SHA-256 Collision Attack with Programmatic SAT

TL;DR

This paper introduces a hybrid SAT + CAS approach to find collisions in step-reduced SHA-256, significantly extending the number of steps for which collisions can be discovered compared to previous methods.

Contribution

The paper presents a novel hybrid SAT + CAS method that outperforms pure SAT approaches in finding SHA-256 collisions in more steps, demonstrating improved efficiency and capability.

Findings

Successfully found a 38-step collision in SHA-256 with modified IV

Hybrid SAT + CAS approach outperforms pure SAT in collision search

Pure SAT approach limited to 28 steps for collision detection

Abstract

Cryptographic hash functions play a crucial role in ensuring data security, generating fixed-length hashes from variable-length inputs. The hash function SHA-256 is trusted for data security due to its resilience after over twenty years of intense scrutiny. One of its critical properties is collision resistance, meaning that it is infeasible to find two different inputs with the same hash.
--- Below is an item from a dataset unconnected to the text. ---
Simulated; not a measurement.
{"step": "MoO(NH3)Cl4* → MoOCl4* + NH3*", "face": "β-Mo₂N(001)", "about": "Part of a network of reactions for the thermal atomic layer deposition of Mo2N on itself. The slab was cut from the crystal at rev-vdW-DF2's lattice (a = 4.244, c = 7.987 Å), and is 10.3 Å thick, with its lowest 67% of atoms held and Mo and N outermost. In rev-vdW-DF2 it had the lowest surface energy of 12 endings with the film's own formula, of 8 low-index faces that aren't polar, each in its smallest cell. In rev-vdW-DF2's tests of this slab with Cl, CO and an adatom, a finer k-mesh than the energies' moved an energy of adsorption by up to 0.03 eV (1.3%), a wider cell (where the site was the same) by 0.01 eV (0.4%), and more held layers by 0.01 eV (0.6%), where the percentages are of those energies' mean size. In rev-vdW-DF2 3.5% of the bulk crystal's phonon modes are imaginary, down to 125i cm⁻¹, so it may distort, though this slab didn't. By that functional's static energies this ending would take up more N wherever the film is stable, so a lone fragment here binds to a face that would probably be partly covered. Vibrations are taken on a rigid slab, so by the reduced mass the stretch of a bond to one of its N, other than H's, can be a quarter or more too low. The film is taken to be this form of the crystal, though it may grow in another, or be amorphous.", "method": "Plane-wave PAW DFT in our DFT code. rev-vdW-DF2 made the structures and vibrations, from starts that learned potentials proposed, and r²SCAN+rVV10, optB88-vdW and RPBE are single points on those structures. optB88-vdW is close kin to rev-vdW-DF2, so their agreement shows little, and RPBE has no dispersion, so it binds large fragments too weakly. A star marks what is adsorbed. Each fragment is alone in its cell on a clean face, where a film that grows is crowded and rough. Energies are electronic, with no zero-point energy unless they say so. The slab is Mo72N36, with its lowest 72 atoms held, in a cell of 1.08 nm² by 27.5 Å, with a dipole correction. Its k-mesh is 2×2 shifted for structures and 3×3 shifted for energies, which are extrapolated from a Gaussian smearing of 0.2 eV. Each energy had a search for lower electronic states. rev-vdW-DF2's also tested for a magnet, and the other methods have spin only where it found one. Reactants and products are each at their lowest found, and apart, from runs that aren't among those timed here. For a metal complex that any cycle doses, a whole silane, H2, O2, O3 and N2O, that is only among the forms in which it lands from the gas. Atoms count as bonded within 1.22 times the sum of their covalent radii plus 0.1 Å, and hollows of different stacking aren't told apart.", "search": "The learned potential PET-MAD began 36 scans and 80 guesses with the bonds half made, and refined the lowest. Another learned potential climbed from 32 copies of the lowest tops. DFT tried 1 of the lowest paths, and a lower one may exist. Moves between sites and conformers are taken to be faster than the step. One calculator jumped between all these structures, which is the likely cause of any warning on its trajectory's energy.", "known_errors": ["Against 15 barriers of small molecules on Ru, Rh, Ir and NiAl, derived from measurements (three are those of functionals that match molecular beams, one of them RPBE), the mean absolute error was 0.41 eV (46% of the mean size) in rev-vdW-DF2, 0.50 (55%) in r²SCAN+rVV10, 0.35 (39%) in optB88-vdW and 0.16 (18%) in RPBE. On average rev-vdW-DF2 put the 7 from the gas 0.56 eV (77%) too low, the 5 splittings on the surface 0.29 eV (31%) too low and the 3 recombinations 0.28 eV (22%) too high. In rev-vdW-DF2, 29 differences between them of over 0.2 eV (0.87 on average) were 58% off, and 86% had the right sign. So rev-vdW-DF2 missed our pass mark (0.2 eV and 25%, with differences under 50% off and 85% right in sign). RPBE met it. Trends between faces are barely tested. No measured case had a halogen, a precursor or a large ligand, or was on Mo or a silicide.", "In all 26 whole reactions that were checked against tabulated enthalpies (of metal halides, carbonyls and RuO₄), all four methods put the way from the gaseous precursor to the film too far uphill, by a mean 1.6 to 1.9 eV a molecule (47% to 57% of the mean size). Their spread doesn't show this error, and how it's shared among the steps is unknown.", "A random 162 steps were searched again on PET-MAD alone, about three times as hard and from another seed. In rev-vdW-DF2 its top was over 0.1 eV lower (about 14% of a typical barrier) in 24, and that much higher in 11. Only 10 of the lower ones were converged saddles that lead to the products, and those were at most 0.5 eV lower.", "As a test of the program alone, VASP made r²SCAN+rVV10 single points on the same structures for 83 steps of smaller fragments without spin. Its barriers differed from our DFT code's by a mean 0.003 eV (0.5% of their mean size), and by at most 0.01."], "outcome": "On the lowest proposed path DFT couldn't converge this step's saddle, so the barrier is only an estimate, which may be too high or too low. The top is no stationary point: DFT relaxed it with its reacting coordinates held where PET-MAD's path was highest. On clean faces, in 52 hard steps whose saddle did converge, such tops missed it by a mean 0.08 eV (9% of their mean barrier) in rev-vdW-DF2, from 0.6 eV too low to 0.2 too high. Those with no saddle may do worse.", "top_above_the_reactants_eV": {"rev-vdW-DF2": 0.39, "r²SCAN+rVV10": 0.44, "optB88-vdW": 0.46, "RPBE": 0.3, "range": "0.16 eV, 40% of their mean size (0.07 eV without RPBE)"}, "reaction_energy_eV": {"rev-vdW-DF2": -1.54, "r²SCAN+rVV10": -1.55, "optB88-vdW": -1.37, "RPBE": -1.52, "range": "0.18 eV, 12% of their mean size (0.18 eV without RPBE)", "signs": "agree"}, "rates": {"about": "By transition-state theory, at kT/h over the highest in free energy of the top and the two sides, with no tunnelling, diffusion or count of equivalent paths. Where two fragments meet, a constant is per site, and is to be multiplied by both coverages. The adsorbate's atoms vibrate harmonically on a rigid slab, with imaginary modes and those under 50 cm⁻¹ raised to that, which understates the entropy of what is loosely bound.", "°C": [200, 300, 400], "forward": {"rev-vdW-DF2_zero_point_change_to_the_top_eV": -0.1, "rev-vdW-DF2_prefactor_over_the_top_at_300_°C_per_s": "2.1e+14", "log10_rate_constant_per_s": {"rev-vdW-DF2": [11.1, 11.8, 12.3], "r²SCAN+rVV10": [10.6, 11.4, 11.9], "optB88-vdW": [10.3, 11.1, 11.7], "RPBE": [12.1, 12.6, 13.0], "range": [1.8, 1.5, 1.3], "range_without_RPBE": [0.8, 0.7, 0.6]}}, "backward": {"rev-vdW-DF2_zero_point_change_to_the_top_eV": -0.09, "rev-vdW-DF2_prefactor_over_the_top_at_300_°C_per_s": "2.9e+14", "log10_rate_constant_per_s": {"rev-vdW-DF2": [-5.2, -1.7, 0.8], "r²SCAN+rVV10": [-5.8, -2.2, 0.4], "optB88-vdW": [-4.2, -0.8, 1.5], "RPBE": [-4.0, -0.7, 1.7], "range": [1.8, 1.5, 1.3], "range_without_RPBE": [1.6, 1.4, 1.1]}}}, "in_rev-vdW-DF2": {"apart": {"MoO(NH3)Cl4*": "Mo to 1 Mo; Cl to 1 Mo (×3); O to 2 Mo", "MoOCl4*": "Mo to 4 Mo; Cl to 1 Mo (×3); O to 1 Mo", "NH3*": "N to 1 Mo"}, "along_the_path": {"before": {"eV_against_the_top_on_the_structures_mesh": 0.03, "parting_Mo1–N6_Å": 2.27, "bonded": "Mo to 2 Mo; Cl to 1 Mo (×2); Cl to 2 Mo; O to 2 Mo"}, "top": {"eV_against_the_top_on_the_structures_mesh": 0.0, "parting_Mo1–N6_Å": 3.61, "bonded": "Mo to 3 Mo; Cl to 1 Mo (×2); Cl to 2 Mo; O to 2 Mo"}, "after": {"eV_against_the_top_on_the_structures_mesh": -3.04, "parting_Mo1–N6_Å": 4.54, "bonded": "Mo to 4 Mo; Cl to 1 Mo (×3); Cl to 2 Mo; N to 1 Mo; O to 1 Mo"}}, "at_the_top": {"bonds_to_the_slab_Å": {"Mo1–Mo(s)": [2.45, 2.88, 3.24], "Cl2–Mo(s)": [2.51], "Cl3–Mo(s)": [2.51, 2.56], "Cl4–Mo(s)": [2.44], "O10–Mo(s)": [2.01, 2.2]}, "own_bonds_Å": {"Mo1–Cl2": 2.56, "Mo1–Cl3": 2.86, "Mo1–Cl4": 2.44, "Mo1–Cl5": 2.36, "Mo1–O10": 1.88}, "bader_charge_e": -1.82, "bader_charges_e": {"Mo1": 1.38, "Cl2": -0.56, "Cl3": -0.58, "Cl4": -0.53, "Cl5": -0.55, "N6": -1.01, "O10": -0.99}, "work_function_eV": {"clean": 4.15, "with_it": 4.9}, "d_band_centre_of_the_bonded_atoms_when_clean_eV": -0.31, "largest_move_of_a_slab_atom_Å": 0.36, "wavenumbers_cm-1": "28i 27 39 60 69 80 91 100 113 118 132 148 162 167 172 224 241 245 250 282 306 338 385 630 1036 1612 1620 3349 3461 3477", "structure_Å": "Mo1 0.00 0.00 1.92; Cl2 -1.88 1.73 2.10; Cl3 1.64 2.34 1.77; Cl4 1.25 -2.07 2.23; Cl5 0.58 0.46 4.16; N6 -1.92 -1.96 4.27; H7 -1.23 -1.34 4.69; H8 -1.89 -2.83 4.80; H9 -2.84 -1.54 4.44; O10 -1.43 -1.03 1.27; Mo(s) 1.07 0.76 -0.15; Mo(s) -1.92 0.59 -0.14; Mo(s) 1.08 -2.21 -0.20; Mo(s) 1.17 3.76 -0.25; Mo(s) -1.90 -2.22 -0.29"}}, "notes": ["Past the top further bonds part, to give MoOCl3* + NH3* + Cl*, so the path doesn't end at the equation's products, and any backward rate follows only from detailed balance."], "doubts": ["Some of these results are doubtful; see the notes after them."], "notes_on_the_results": {"doubts": ["NH3* had the program's warning on its electronic state: density in vacuum."]}, "run_times": ["a search for a fragment's poses with the learned potential PET-MAD (118 atoms): 3,058 s on 16 vCPUs (Intel Xeon).", "a search for a step's saddles with the learned potential PET-MAD (118 atoms): 6,420 s on 16 vCPUs (Intel Xeon).", "rev-vdW-DF2 search for a saddle and its ends in our DFT code, with the learned potential PET-MAD choosing the steps (118 atoms): 3,307 s on 16 vCPUs (AMD EPYC).", "rev-vdW-DF2 relaxation of a slab in our DFT code (108 atoms): 56 s on 16 vCPUs (AMD EPYC).", "rev-vdW-DF2 single point on a slab in our DFT code, with a search for lower electronic states, 3 runs (108 to 118 atoms): 31 to 1,487 s each on 16 vCPUs (AMD EPYC, Intel Xeon).", "r²SCAN+rVV10 single point on a slab in our DFT code, with a search for lower electronic states, 2 runs (108 to 118 atoms): 227 to 230 s each on 16 vCPUs (AMD EPYC).", "optB88-vdW single point on a slab in our DFT code, with a search for lower electronic states, 2 runs (108 to 118 atoms): 95 to 301 s each on 16 vCPUs (Intel Xeon).", "RPBE single point on a slab in our DFT code, with a search for lower electronic states, 2 runs (108 to 118 atoms): 114 to 122 s each on 16 vCPUs (AMD EPYC, Intel Xeon).", "searches for saddles and their ends with a learned potential, and not DFT (118 atoms): 66 s on one shared H100.", "rev-vdW-DF2 force constants of an adsorbate by finite differences in our DFT code, 2 runs (118 atoms): 614 to 622 s each on 16 vCPUs (AMD EPYC)."]}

Currently, the best SHA-256 collision attacks use differential cryptanalysis to find collisions in simplified versions of SHA-256 that are reduced to have fewer steps, making it feasible to find collisions. In this paper, we use a satisfiability (SAT) solver as a tool to search for step-reduced SHA-256 collisions, and dynamically guide the solver with the aid of a computer algebra system (CAS) used to detect inconsistencies and deduce information that the solver would otherwise not detect on its own. Our hybrid SAT + CAS solver significantly outperformed a pure SAT approach, enabling us to find collisions in step-reduced SHA-256 with significantly more steps. Using SAT + CAS, we find a 38-step collision of SHA-256 with a modified initialization vector -- something first found by a highly sophisticated search tool of Mendel, Nad, and Schl\"affer. Conversely, a pure SAT approach could find collisions for no more than 28 steps. However, our work only uses the SAT solver CaDiCaL and its programmatic interface IPASIR-UP.